Thousands more employees to join new Defense pay system

Unions label the announcement a political move to counter congressional efforts to eliminate funding.

The Defense Department announced Wednesday that a second wave of employees will enter its new pay-for-performance system starting in October.

The group, known as Spiral 1.2, will be made up of 66,558 nonbargaining unit employees who will depart the General Schedule for the new National Security Personnel System on a rolling basis from October to January. The first group, which included 11,000 employees, entered the system in April.

"One of the things we learned with the Spiral 1.1 conversion is some organizations get ready sooner than others," said Mary Lacey, program executive officer for NSPS. "So rather than say, 'Everyone transitions on one date,' certain organizations will transition over a period of time."

The performance appraisal cycle for members of the new group will begin when they enter the system and end on Sept. 30, 2007. Employees will receive their first performance-based raises in January 2008. The full list of organizations included in Spiral 1.2 is available on the NSPS Web site. The group includes 11,990 employees in the Air Force Materiel Command and 6,604 in the Office of the Assistant Secretary of the Army.

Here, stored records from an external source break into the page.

Simulation summary

| Crystal | Space group | System | experiment | Functional | Remark | Result |
|---|---|---|---|---|---|---|
| tetragonal AlMg$_{2}$Sr | P4/mmm | - | - | PET-MAD-S 1.6 (machine-learned potential) | - | volume 26.6 Å³ per atom |
| monoclinic H$_{2}$PbFe$_{2}$As$_{2}$O$_{10}$ | C2/m | -3% biaxial strain parallel to (100), zero out-of-plane strain | - | GGA-PBE | - | spin polarisation near the Fermi level -20.28 %; largest spin moment on one atom 3.713 μB; mean in-plane stress, positive in tension -6.855 GPa |
| rhombohedral aluminum trihydride | R$\bar{3}$c | - | AlH3 (Pnnm): volume = 9.52 Å³/atom (293 K, diffraction) | GGA-PBE | - | volume 8.6 Å³ per atom |
| ZrMoN2 | P-3m1 | - | - | GGA-PBEsol | doubtful: it includes the strain energy of another functional's geometry | formation energy -1.04 eV per atom |
| wurtzite magnesium telluride | P6$_{3}$mc | uniaxial strain ε = +3% along [1$\bar{1}$00] | - | r²SCAN+rVV10 | - | electron effective mass 0.19 electron masses |
| cubic PdNi$_{3}$Mn$_{4}$ | Im$\bar{3}$m | under 8 GPa | - | GGA-PBE | - | density of states within about 0.4 eV of the Fermi level 0.707 states/eV per atom; largest spin moment on one atom 3.693 μB |
| LiGaS2 | P-3m1 | -1.5% biaxial strain in the (0001) plane | unstrained LiGaS2 (Pna21): band gap = 4.15 eV | GW (G0W0 from PBE) | - | calculated smallest direct gap 3.111 eV |
| hexagonal WMoS$_{2}$Se$_{2}$ | P$\bar{6}$m2 | under biaxial strain of -0.75% in the (0001) plane | - | GFN1-xTB (tight binding) | - | volume 18.0 Å³ per atom |
| cubic YHg | Pm$\bar{3}$m | - | - | r²SCAN | - | density of states within about 0.2 eV of the Fermi level 0.737 states/eV per atom; mean Fermi velocity 4.978 10⁵ m/s; shear modulus (Hill average) 31.48 GPa; Young's modulus (Hill average) 82.65 GPa; elastic constant C11 101.7 GPa; elastic constant C12 59.48 GPa |
| tetragonal RhPt$_{7}$ | P4/mmm | - | - | MACE-MPA-0 (machine-learned potential) | without LO-TO splitting | highest zone-center phonon 179 cm⁻¹ |
| KCo2Hg9 | P6/mmm | +2% uniaxial strain along [1-100] | - | PET-OMat-S (machine-learned potential) | - | volume 25.2 Å³ per atom |
| RbAlO2 | Pna21 | - | RbAlO2 (Fd-3m): volume = 15.47 Å³/atom (diffraction) | GGA-PBE | - | volume 16.1 Å³ per atom |
| Hf2NbO6 | P-3m1 | - | - | GGA-PBE | - | formation energy -3.07 eV per atom |
| cubic Zr$_{3}$HfO$_{8}$ | Pm$\bar{3}$m | - | - | HSE06 | - | calculated band gap 5.04 eV |
| hexagonal Co$_{6}$CdGe$_{6}$ | P6/mmm | - | - | MACE-MPA-0 (machine-learned potential) | - | formation energy -0.10 eV per atom |
| orthorhombic Ag$_{5}$PS$_{4}$Cl$_{2}$ | Amm2 | under biaxial strain of +0.8% in the (010) plane | - | GGA-PBE | - | lowest optical phonon at the zone centre (negative if imaginary) 17.84 cm⁻¹; mean electronic relative permittivity 6.202; long-wavelength refractive index (mean over directions) 2.490 |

NSPS implementation has been hindered by a successful legal challenge from a group of unions. A judge enjoined the labor relations portion of NSPS, which delayed the pay aspects for employees who are members of unions, in the absence of a new collective bargaining scheme.

The system eventually will govern about 650,000 civilian Defense employees.

Lacey said the lawsuit will not prevent the Pentagon from ultimately implementing the human resources portion of NSPS for bargaining unit employees, which includes broad paybands that provide managers with hiring flexibility, market-sensitive pay raises and strict performance ratings upon which some pay raises will be based.

"Those things aren't going away," Lacey said.

Unions battling the personnel system said the Pentagon's announcement Wednesday is a response to their political success in June, when the House voted to strip funding for portions of NSPS that govern collective bargaining, labor-management disputes, and adverse actions and appeals.

The coalition of Defense Department labor unions that brought the lawsuit and lobbied for that vote -- including the American Federation of Government Employees, the International Federation of Professional and Technical Engineers, and the AFL-CIO Metal Trades Department -- is now working on the Senate side.

"They think if they go forward they will have more leverage to work against our NSPS defund[ing] efforts," said Matt Biggs, a spokesman for the coalition. "I think their motives are pretty transparent."

Biggs said moving forward with NSPS for nonbargaining employees is creating a two-tiered personnel system, and offered a solution: "Those 66,000 and those first 11,000 -- that serves as a nice list for us when we go to organize in the federal sector," he said. "That's who we will target."